Joker vs Eli Black, Match 575 (UCW)
Walking the straight and narrow has done wonders for Eli Black. He's always possessed a rawboned feral sort of magnetism, but lately he looks like he's spending some serious cash on haircuts and product. Still slim and sinewy, he has added muscle over the last year. It looks good on him, adds some ripple in those fetching tattoos of his. All in all, he's more mannish than boyish now. No amount of moral reformation, however, will ever rob him of the look of cunning and danger that unfailingly draws my eye. And, here, his red trunks closely match the somewhat richer and darker red of the ring canvas.
Joker and Eli previously crossed paths in a knockout-or-10-count-only match in the summer of 2012 - but a lot has changed since then. Joker won the UCW title and then left it undefended for a year. Subsequently it was tossed around by a shark frenzy of contenders who seemingly crawled out of the woodwork. (Nice mix of metaphors!) Just last year, Eli died and resurrected as an amnesiac babyface, and nothing makes Joker chomp at the bit like a born-again goody-goody who only wants a fair fight. No doubt it's even sweeter when the babyface is the same guy who used to pick his teeth with unprepared rookies. On top of everything else, UCW has a proper ring now, and these guys know how to make it roar.

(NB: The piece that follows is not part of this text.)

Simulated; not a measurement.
{"formula": "TlPbF3", "space_group": "R3c", "property": "refractive index and optical absorption", "method": {"name": "r²SCAN with spin–orbit coupling, by independent particles, with the shift that would give HSE06's gap without the coupling, and without excitons, local fields or phonons", "program": "dft", "known_error": "In our tests it missed 15 measured gaps of compounds of Tl, Pb or Bi by 0.4 eV on average, mostly too low, and eight refractive indices were 4% too high."}, "notes": ["Each transition is smeared by 0.1 eV, which limits how well an onset is placed.", "In our tests on five halides of Tl or Pb, HSE06's gap with the coupling was 0.4 to 1.0 eV narrower than the measured one.", "The remaining notes are on the crystal's structure and ground state.", "Without spin–orbit coupling, the gap in r²SCAN of a halide of Tl or Pb is typically about 10% too narrow.", "With spin–orbit coupling a gap in r²SCAN is usually too narrow, so it needn't be nearer the real one than the gap without."], "values": {"refractive_index_at_long_wavelengths": 1.9, "electronic_permittivity": 3.61, "refractive_index_at_589_nm": 1.95, "refractive_index_at_589_nm_by_polarisation": {"across c": 1.93, "along c": 2.0}, "birefringence_at_long_wavelengths": 0.064, "birefringence_at_589_nm": 0.074, "abbe_number": 23, "onset_of_direct_absorption_at_1_per_μm_eV": 4.6, "onset_above_band_gap_eV": 0.18, "onset_of_direct_absorption_at_10_per_μm_eV": 4.86, "direct_absorption_at_589_nm_per_μm": 0, "efficiency_of_an_ideal_solar_cell_0.5_μm_thick_by_direct_absorption_percent": 0.0}, "structure": {"cell": {"a": 6.808, "c": 14.79}, "sites": [["Tl", "6a", 0, 0, 0], ["Pb", "6a", 0, 0, 0.248], ["F", "18b", 0.1125, 0.3988, 0.305]], "relaxed_in": "r²SCAN", "starting_structure": "a calculated one, made by putting other elements into a structure from the Materials Project or the Crystallography Open Database and relaxing it with the learned potential PET-OMat"}, "ground_state": {"method": "r²SCAN", "program": "dft", "energy_above_hull_meV_per_atom": 26, "magnetic_order": "none"}, "notes_on_the_results": {"notes": ["Every transition is moved up by 0.70 eV, which without the coupling would make the least direct gap 4.89 eV, as in HSE06. The coupling narrows r²SCAN's least direct gap by 0.29 eV, to 3.90 eV, which the shift makes 4.60 eV. It narrows r²SCAN's band gap by 0.30 eV, and the same change turns the 4.72 eV in HSE06 into 4.42 eV.", "Up to 12 eV, the mean ε₂, smoothed by 0.1 eV, has peaks of 5.4 at 5.6 eV and 4.9 at 7.6 eV.", "Without the coupling, by the same functional and shift, absorption would reach 1 per μm at 4.91 eV, which is 0.19 eV above its band gap of 4.72 eV; the index at 589 nm would be 1.92; the Abbe number would be 25.7; a film's efficiency would be 0.0%."]}, "run_times": {"this_property": ["r²SCAN single point, 2 runs (10 atoms): 4 s (4×4×4 k-mesh) and 7 s (6×6×6 k-mesh) on 4 vCPUs (AMD EPYC).", "HSE06 single point with band energies (10 atoms, 3×3×3 k-mesh, bands at 3 k-points): 9 s on 16 vCPUs (AMD EPYC).", "r²SCAN+SOC single point with band energies (10 atoms, 4×4×4 k-mesh, with a search for the band edges over many further k-points): 9 s on 16 vCPUs (Intel Xeon).", "r²SCAN+SOC single point with independent-particle optics (10 atoms, 98 k-points, 6,272-point k-mesh for the optics, 174 bands): 7.8 min on 16 vCPUs (AMD EPYC).", "r²SCAN single point with independent-particle optics (10 atoms, 98 k-points, 6,272-point k-mesh for the optics, 87 bands): 41 s on 16 vCPUs (AMD EPYC).", "r²SCAN single point with independent-particle optics (10 atoms, 80 k-points, 87 bands, k·p interpolation between the k-points): 25 s on 4 vCPUs (AMD EPYC).", "Together these used 2.4 vCPU-hours."]}}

Always prepared, Joker shows up for this match with a recycle bin full of potential weapons. Eli protests the introduction of bat, pie pan, toilet plunger, and steel folding chair to the ring, but the glint in his eye reminds me of an AA member at the samples table at the end of a distillery tour. Is Eli on the verge of falling off the wagon? And could this match be the one which un-reforms him after four straight months of clean living? In truth, neither man needs any greater weapon than his own body to fuck an opponent up, and this match shows both at their destructive best.